| AIM OF THE EXERCISE |
Across all lines of the entries, tally those with the word "find" in them. The reply is the tally, by itself.

[EXTRACTED MATERIAL]

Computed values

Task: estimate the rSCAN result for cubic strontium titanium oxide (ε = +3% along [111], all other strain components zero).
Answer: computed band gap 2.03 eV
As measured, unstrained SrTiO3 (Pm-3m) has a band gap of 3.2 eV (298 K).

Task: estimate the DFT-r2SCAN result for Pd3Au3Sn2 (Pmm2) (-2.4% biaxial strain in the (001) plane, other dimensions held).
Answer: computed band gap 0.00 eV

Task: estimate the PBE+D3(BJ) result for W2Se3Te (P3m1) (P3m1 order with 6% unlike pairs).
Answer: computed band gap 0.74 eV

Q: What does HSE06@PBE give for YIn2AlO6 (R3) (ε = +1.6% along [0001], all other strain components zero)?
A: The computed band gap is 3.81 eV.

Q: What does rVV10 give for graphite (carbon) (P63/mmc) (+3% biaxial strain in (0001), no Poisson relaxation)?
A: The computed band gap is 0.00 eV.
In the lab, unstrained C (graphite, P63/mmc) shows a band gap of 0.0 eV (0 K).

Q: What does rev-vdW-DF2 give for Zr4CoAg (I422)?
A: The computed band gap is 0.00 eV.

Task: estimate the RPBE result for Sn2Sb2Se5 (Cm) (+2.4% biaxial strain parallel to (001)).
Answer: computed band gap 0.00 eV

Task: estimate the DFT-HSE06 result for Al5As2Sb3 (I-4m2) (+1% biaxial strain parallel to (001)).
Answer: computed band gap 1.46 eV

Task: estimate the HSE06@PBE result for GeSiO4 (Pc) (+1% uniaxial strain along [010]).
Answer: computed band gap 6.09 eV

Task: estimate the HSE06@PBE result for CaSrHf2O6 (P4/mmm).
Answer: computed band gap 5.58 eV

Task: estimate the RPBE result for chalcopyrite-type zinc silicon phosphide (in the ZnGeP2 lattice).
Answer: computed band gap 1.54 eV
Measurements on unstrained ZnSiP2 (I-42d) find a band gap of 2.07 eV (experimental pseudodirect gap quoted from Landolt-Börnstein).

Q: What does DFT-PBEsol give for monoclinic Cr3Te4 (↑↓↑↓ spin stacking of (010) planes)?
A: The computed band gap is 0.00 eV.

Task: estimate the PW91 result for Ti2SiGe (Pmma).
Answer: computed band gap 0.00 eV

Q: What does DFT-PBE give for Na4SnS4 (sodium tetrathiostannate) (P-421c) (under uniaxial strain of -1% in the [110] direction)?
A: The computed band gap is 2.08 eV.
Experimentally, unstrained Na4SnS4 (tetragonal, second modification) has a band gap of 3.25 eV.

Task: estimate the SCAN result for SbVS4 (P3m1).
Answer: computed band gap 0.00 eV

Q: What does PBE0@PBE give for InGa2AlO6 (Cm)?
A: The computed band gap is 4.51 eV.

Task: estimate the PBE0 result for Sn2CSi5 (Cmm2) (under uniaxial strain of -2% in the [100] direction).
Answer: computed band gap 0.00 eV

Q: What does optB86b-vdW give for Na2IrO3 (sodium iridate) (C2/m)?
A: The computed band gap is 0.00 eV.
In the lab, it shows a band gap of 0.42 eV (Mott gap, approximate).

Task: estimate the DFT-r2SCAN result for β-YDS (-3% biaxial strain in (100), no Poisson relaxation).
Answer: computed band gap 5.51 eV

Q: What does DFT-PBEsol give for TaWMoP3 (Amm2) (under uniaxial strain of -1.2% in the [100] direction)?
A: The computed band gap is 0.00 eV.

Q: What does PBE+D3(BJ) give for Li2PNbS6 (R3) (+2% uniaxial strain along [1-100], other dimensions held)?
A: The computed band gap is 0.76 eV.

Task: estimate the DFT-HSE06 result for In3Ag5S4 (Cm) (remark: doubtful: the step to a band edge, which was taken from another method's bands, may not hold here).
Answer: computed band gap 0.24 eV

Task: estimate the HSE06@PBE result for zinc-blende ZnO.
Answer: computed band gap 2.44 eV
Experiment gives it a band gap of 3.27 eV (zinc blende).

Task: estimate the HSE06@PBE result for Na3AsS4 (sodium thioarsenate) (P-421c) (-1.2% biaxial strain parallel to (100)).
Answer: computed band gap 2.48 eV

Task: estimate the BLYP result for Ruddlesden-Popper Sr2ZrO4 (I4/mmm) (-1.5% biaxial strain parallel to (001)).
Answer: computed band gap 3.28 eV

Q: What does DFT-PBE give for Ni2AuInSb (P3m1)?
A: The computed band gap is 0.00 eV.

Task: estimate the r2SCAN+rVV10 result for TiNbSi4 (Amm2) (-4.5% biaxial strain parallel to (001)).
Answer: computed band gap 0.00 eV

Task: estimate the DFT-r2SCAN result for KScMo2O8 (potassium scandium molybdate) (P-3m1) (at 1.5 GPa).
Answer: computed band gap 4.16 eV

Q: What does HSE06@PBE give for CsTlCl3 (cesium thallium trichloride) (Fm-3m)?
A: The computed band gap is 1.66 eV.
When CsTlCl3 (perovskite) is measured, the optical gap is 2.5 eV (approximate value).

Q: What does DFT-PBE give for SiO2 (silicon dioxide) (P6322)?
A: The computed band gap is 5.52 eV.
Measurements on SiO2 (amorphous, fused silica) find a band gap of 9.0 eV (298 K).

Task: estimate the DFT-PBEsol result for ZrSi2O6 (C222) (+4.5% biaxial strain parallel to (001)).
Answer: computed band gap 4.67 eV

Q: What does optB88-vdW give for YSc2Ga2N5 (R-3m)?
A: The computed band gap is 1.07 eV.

[/EXTRACTED MATERIAL]

| ANSWER TO THIS EXERCISE |
2